◆ WHAT YOU SHOULD DO
Would you reproduce every line of the material exactly?

*** Begin section ***

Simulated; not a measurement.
{"material": "Fm-3m VN(100) on P6₃/mmc Al₅C₃N(0001)", "family": "metals on semiconductors and insulators", "design": {"substrate": "Al5C3N", "film": "VN", "fit": 1}, "method": "One abrupt interface between two stoichiometric slabs in vacuum, at 0 K, with the film strained to the substrate. Indices are on the axes of each space group's standard setting. Each crystal was relaxed beforehand in r²SCAN+rVV10 in VASP. The learned potential PET-MAD ranked its faces and endings, and with D3 chose the arrangement, and but for magnetic metals and some other magnets set the film's thinning and inner displacements and each slab's far face, which DFT holds as they are. r²SCAN+rVV10 in our DFT code (PAW, 480 eV, dipole correction) relaxed up to 6 Å on each side of the interface, and the same atoms of each slab alone, for up to three pairs of endings. The values are those of the pair with the highest work of separation less the cost of its two cuts, which is the potential's less what the bare slabs gain in DFT. Band edges are those of the unstrained bulk crystals in HSE06, plus any spin–orbit shift from r²SCAN in VASP, lined up by the atoms' potentials in each slab's middle, and followed to the interface along any field there.", "check_against_measurements": {"summary": "The barriers were compared with published measurements on 249 pairs, whatever face was measured and with a pair's two barriers related by its measured gap, and were 0.45 eV off for electrons and 0.53 for holes (root mean square), with the largest misses on wide gaps. Their differences between two substrates under one metal beat predicting none, though for electrons only narrowly without the gaps of over 5 eV, but those between two metals on one substrate didn't: they were 0.44 eV off against 0.38, though 70% of those measured at 0.2 eV or more had the right sign. The works were compared with those of 62 pairs, mostly from liquid drops on ceramics or glass and then raised by 28% (the median by which the solid metals' calculated surface energies exceed their liquids' measured surface tensions), and were 0.76 J/m² too high on average, most of all on nitrides, SiC and diamond, and their differences were worse than predicting none (1.04 against 0.54 J/m²). The dipole is unchecked. Where two metals' barriers were calculated to differ by 0.65 eV or more, the measured difference was typically a third of that, so a ranking of metals is the calculation's, and may not hold in real contacts. The 25 electron barriers that were calculated at 0.6 eV or less, with 1.5 eV or more for holes, were 0.5 eV too low on average. About a fifth of the library was added after this comparison: 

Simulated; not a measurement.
{"material": "amorphous HfMgO₃ on 4H-SiC", "family": "amorphous insulators on GaN and silicon carbide", "design": {"channel": "4H-SiC", "host": "Hf", "guest": "Mg", "share": 0.5, "nitrogen": 0}, "what": "one periodic stack of amorphous HfMgO₃ and 4H-SiC(0001), with two interfaces", "formula": "Hf21Mg21C120H24O75Si120", "method": "Quenched from the melt with the learned potential PET-MAD, and partly relaxed in r²SCAN with the channel's inner planes held. The barriers use this stack's line-up, HSE06 edges for the channel, and dielectric-dependent PBE0 edges for the vibrating glass. The channel is two mirrored halves, whose backs are capped with hydrogen and face each other across a gap.", "check_against_measurements": {"summary": "Barriers for holes were compared with 18 photoemission values from three groups, mostly of simple oxides on GaN. A change of insulator within one group's values was 0.63 eV off, against 1.03 eV for predicting no change, but among the metal oxides alone it was hardly better than predicting no change. Barriers for electrons failed the same check (1.6 eV off, no better than no change), and oxynitrides, the interface's own dipole and the other properties are unchecked.", "properties": {"barrier for holes": {"bar": "missed, with an error in a change of 0.63 eV, where 0.5 was allowed and predicting no change gives 1.03", "least_change_taken_as_resolved": "0.65 eV"}}, "failed": {"barrier for electrons": "an error in a change of 1.63 eV, against a bar of 0.50 and 1.60 for predicting no change"}}, "known_limit": "Against 12 measured cases on GaN and SiC, ten of this method's conduction edges were within about 0.8 eV, as often high as low. MgO's was about 3 eV too low, and that of an oxide of Al and Ti 1.5 eV too high. So a change in the barrier for electrons between insulators was no better 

5.94], "O72": [10.41, 2.05, -0.3], "O74": [10.9, 4.68, 6.19], "O75": [8.04, 2.22, 8.65], "O77": [7.29, 0.4, 3.22], "O80": [1.6, 4.82, 4.63], "O82": [8.22, -1.05, 8.28], "O83": [6.52, 5.8, 6.68], "O87": [1.05, 1.42, 9.1], "O89": [5.81, 3.93, 1.45], "O92": [8.81, 5.21, 8.4], "O93": [8.2, 1.5, 0.77], "O94": [10.13, 9.98, 0.15], "O95": [8.05, 10.41, 5.41], "O96": [11.2, 1.33, 1.89], "O97": [1.35, 9.16, 8.27], "O100": [10.61, 9.63, 6.28], "O102": [7.0, 2.07, 5.22], "O103": [10.45, 11.02, 3.94], "Tl108": [2.06, 3.3, 8.9]}}, {"charge": "−2", "unpaired_electrons": 1, "carriers": "on or beside the defect", "formation_energy_in_r2scan_ev": 13.78, "correction_included_in_hse06_ev": 0.4, "bonds_of_the_added_Tl": "O at 2.25, O at 2.31, O at 2.37, O at 2.41, O at 2.49 Å", "atoms_with_most_spin": [{"atom": "Tl108", "spin": 0.48}, {"atom": "O91", "spin": 0.12, "from_the_added_atom_angstrom": 2.2, "bonds": "Hf at 1.93, Hf at 2.12, Tl at 2.25 Å"}, {"atom": "O87", "spin": 0.11, "from_the_added_atom_angstrom": 2.3, "bonds": "Hf at 2.10, Hf at 2.14, Tl at 2.31, Hf at 2.40 Å"}], "other_minima": [{"uncorrected_energy_over_this_in_hse06_ev": 0.07, "unpaired_electrons": 1}], "unpaired_electrons_tried_in_either_method": [1], "starts": {"HSE06": 2, "r²SCAN": 18}, "largest_force_ev_per_angstrom": 0.022, "relaxed_positions_of_atoms_that_moved_over_0.15_angstrom": {"Hf1": [5.18, 5.25, 3.42], "Hf7": [6.13, 2.7, 9.16], "Hf8": [9.83, 2.91, 8.26], "Hf9": [10.74, 4.24, 4.13], "Hf12": [7.5, 6.33, 8.72], "Hf13": [3.98, 3.0, 1.46], "Hf14": [2.78, 3.37, 5.13], "Hf17": [9.8, 5.74, 1.5], "Hf19": [1.23, 1.51, 0.4], "Hf20": [9.56, 2.5, 1.7], "Hf22": [10.34, 8.9, 8.15], "Hf28": [7.16, 9.27, 6.96], "Hf31": [6.69, 4.94, 0.7], "Hf33": [6.75, 4.01, 6.05], "Hf35": [8.52, 6.61, 5.17], "O36": [8.47, 4.11, 1.16], "O37": [10.07, 7.79, 1.52], "O38": [5.57, 0.94, 9.93], "O39": [9.49, 5.78, 3.45], "O42": [5.79, 6.44, 1.73], "O45": [1.05, 2.4, 4.77], "O46": [4.85, 3.4, 10.7], "O47": [6.08, 7.54, 7.56], "O51": [2.87, 0.32, 7.9], "O53": [10.5, -0.21, 9.06], "O60": [0.13, 4.05, 8.26], "O61": [4.25, 3.29, 3.71], "O62": [5.5, 10.61, 4.53], "O64": [0.2, 5.47, 0.49], "O67": [4.89, 5.07, 5.62], "O69": [8.61, 3.17, 6.53], "O71": [6.42, 7.62, 10.11], "O73": [5.39, 10.31, 7.36], "O74": [10.39, 5.63, 5.65], "O75": [7.98, 1.94, 8.89], "O76": [2.19, 3.43, 0.44], "O78": [8.78, 7.92, 6.79], "O80":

*** End section ***

◆ SOLUTION
Simulated; not a measurement.
{"material": "Fm-3m VN(100) on P6₃/mmc Al₅C₃N(0001)", "family": "metals on semiconductors and insulators", "design": {"substrate": "Al5C3N", "film": "VN", "fit": 1}, "method": "One abrupt interface between two stoichiometric slabs in vacuum, at 0 K, with the film strained to the substrate. Indices are on the axes of each space group's standard setting. Each crystal was relaxed beforehand in r²SCAN+rVV10 in VASP. The learned potential PET-MAD ranked its faces and endings, and with D3 chose the arrangement, and but for magnetic metals and some other magnets set the film's thinning and inner displacements and each slab's far face, which DFT holds as they are. r²SCAN+rVV10 in our DFT code (PAW, 480 eV, dipole correction) relaxed up to 6 Å on each side of the interface, and the same atoms of each slab alone, for up to three pairs of endings. The values are those of the pair with the highest work of separation less the cost of its two cuts, which is the potential's less what the bare slabs gain in DFT. Band edges are those of the unstrained bulk crystals in HSE06, plus any spin–orbit shift from r²SCAN in VASP, lined up by the atoms' potentials in each slab's middle, and followed to the interface along any field there.", "check_against_measurements": {"summary": "The barriers were compared with published measurements on 249 pairs, whatever face was measured and with a pair's two barriers related by its measured gap, and were 0.45 eV off for electrons and 0.53 for holes (root mean square), with the largest misses on wide gaps. Their differences between two substrates under one metal beat predicting none, though for electrons only narrowly without the gaps of over 5 eV, but those between two metals on one substrate didn't: they were 0.44 eV off against 0.38, though 70% of those measured at 0.2 eV or more had the right sign. The works were compared with those of 62 pairs, mostly from liquid drops on ceramics or glass and then raised by 28% (the median by which the solid metals' calculated surface energies exceed their liquids' measured surface tensions), and were 0.76 J/m² too high on average, most of all on nitrides, SiC and diamond, and their differences were worse than predicting none (1.04 against 0.54 J/m²). The dipole is unchecked. Where two metals' barriers were calculated to differ by 0.65 eV or more, the measured difference was typically a third of that, so a ranking of metals is the calculation's, and may not hold in real contacts. The 25 electron barriers that were calculated at 0.6 eV or less, with 1.5 eV or more for holes, were 0.5 eV too low on average. About a fifth of the library was added after this comparison: 

Simulated; not a measurement.
{"material": "amorphous HfMgO₃ on 4H-SiC", "family": "amorphous insulators on GaN and silicon carbide", "design": {"channel": "4H-SiC", "host": "Hf", "guest": "Mg", "share": 0.5, "nitrogen": 0}, "what": "one periodic stack of amorphous HfMgO₃ and 4H-SiC(0001), with two interfaces", "formula": "Hf21Mg21C120H24O75Si120", "method": "Quenched from the melt with the learned potential PET-MAD, and partly relaxed in r²SCAN with the channel's inner planes held. The barriers use this stack's line-up, HSE06 edges for the channel, and dielectric-dependent PBE0 edges for the vibrating glass. The channel is two mirrored halves, whose backs are capped with hydrogen and face each other across a gap.", "check_against_measurements": {"summary": "Barriers for holes were compared with 18 photoemission values from three groups, mostly of simple oxides on GaN. A change of insulator within one group's values was 0.63 eV off, against 1.03 eV for predicting no change, but among the metal oxides alone it was hardly better than predicting no change. Barriers for electrons failed the same check (1.6 eV off, no better than no change), and oxynitrides, the interface's own dipole and the other properties are unchecked.", "properties": {"barrier for holes": {"bar": "missed, with an error in a change of 0.63 eV, where 0.5 was allowed and predicting no change gives 1.03", "least_change_taken_as_resolved": "0.65 eV"}}, "failed": {"barrier for electrons": "an error in a change of 1.63 eV, against a bar of 0.50 and 1.60 for predicting no change"}}, "known_limit": "Against 12 measured cases on GaN and SiC, ten of this method's conduction edges were within about 0.8 eV, as often high as low. MgO's was about 3 eV too low, and that of an oxide of Al and Ti 1.5 eV too high. So a change in the barrier for electrons between insulators was no better 

5.94], "O72": [10.41, 2.05, -0.3], "O74": [10.9, 4.68, 6.19], "O75": [8.04, 2.22, 8.65], "O77": [7.29, 0.4, 3.22], "O80": [1.6, 4.82, 4.63], "O82": [8.22, -1.05, 8.28], "O83": [6.52, 5.8, 6.68], "O87": [1.05, 1.42, 9.1], "O89": [5.81, 3.93, 1.45], "O92": [8.81, 5.21, 8.4], "O93": [8.2, 1.5, 0.77], "O94": [10.13, 9.98, 0.15], "O95": [8.05, 10.41, 5.41], "O96": [11.2, 1.33, 1.89], "O97": [1.35, 9.16, 8.27], "O100": [10.61, 9.63, 6.28], "O102": [7.0, 2.07, 5.22], "O103": [10.45, 11.02, 3.94], "Tl108": [2.06, 3.3, 8.9]}}, {"charge": "−2", "unpaired_electrons": 1, "carriers": "on or beside the defect", "formation_energy_in_r2scan_ev": 13.78, "correction_included_in_hse06_ev": 0.4, "bonds_of_the_added_Tl": "O at 2.25, O at 2.31, O at 2.37, O at 2.41, O at 2.49 Å", "atoms_with_most_spin": [{"atom": "Tl108", "spin": 0.48}, {"atom": "O91", "spin": 0.12, "from_the_added_atom_angstrom": 2.2, "bonds": "Hf at 1.93, Hf at 2.12, Tl at 2.25 Å"}, {"atom": "O87", "spin": 0.11, "from_the_added_atom_angstrom": 2.3, "bonds": "Hf at 2.10, Hf at 2.14, Tl at 2.31, Hf at 2.40 Å"}], "other_minima": [{"uncorrected_energy_over_this_in_hse06_ev": 0.07, "unpaired_electrons": 1}], "unpaired_electrons_tried_in_either_method": [1], "starts": {"HSE06": 2, "r²SCAN": 18}, "largest_force_ev_per_angstrom": 0.022, "relaxed_positions_of_atoms_that_moved_over_0.15_angstrom": {"Hf1": [5.18, 5.25, 3.42], "Hf7": [6.13, 2.7, 9.16], "Hf8": [9.83, 2.91, 8.26], "Hf9": [10.74, 4.24, 4.13], "Hf12": [7.5, 6.33, 8.72], "Hf13": [3.98, 3.0, 1.46], "Hf14": [2.78, 3.37, 5.13], "Hf17": [9.8, 5.74, 1.5], "Hf19": [1.23, 1.51, 0.4], "Hf20": [9.56, 2.5, 1.7], "Hf22": [10.34, 8.9, 8.15], "Hf28": [7.16, 9.27, 6.96], "Hf31": [6.69, 4.94, 0.7], "Hf33": [6.75, 4.01, 6.05], "Hf35": [8.52, 6.61, 5.17], "O36": [8.47, 4.11, 1.16], "O37": [10.07, 7.79, 1.52], "O38": [5.57, 0.94, 9.93], "O39": [9.49, 5.78, 3.45], "O42": [5.79, 6.44, 1.73], "O45": [1.05, 2.4, 4.77], "O46": [4.85, 3.4, 10.7], "O47": [6.08, 7.54, 7.56], "O51": [2.87, 0.32, 7.9], "O53": [10.5, -0.21, 9.06], "O60": [0.13, 4.05, 8.26], "O61": [4.25, 3.29, 3.71], "O62": [5.5, 10.61, 4.53], "O64": [0.2, 5.47, 0.49], "O67": [4.89, 5.07, 5.62], "O69": [8.61, 3.17, 6.53], "O71": [6.42, 7.62, 10.11], "O73": [5.39, 10.31, 7.36], "O74": [10.39, 5.63, 5.65], "O75": [7.98, 1.94, 8.89], "O76": [2.19, 3.43, 0.44], "O78": [8.78, 7.92, 6.79], "O80":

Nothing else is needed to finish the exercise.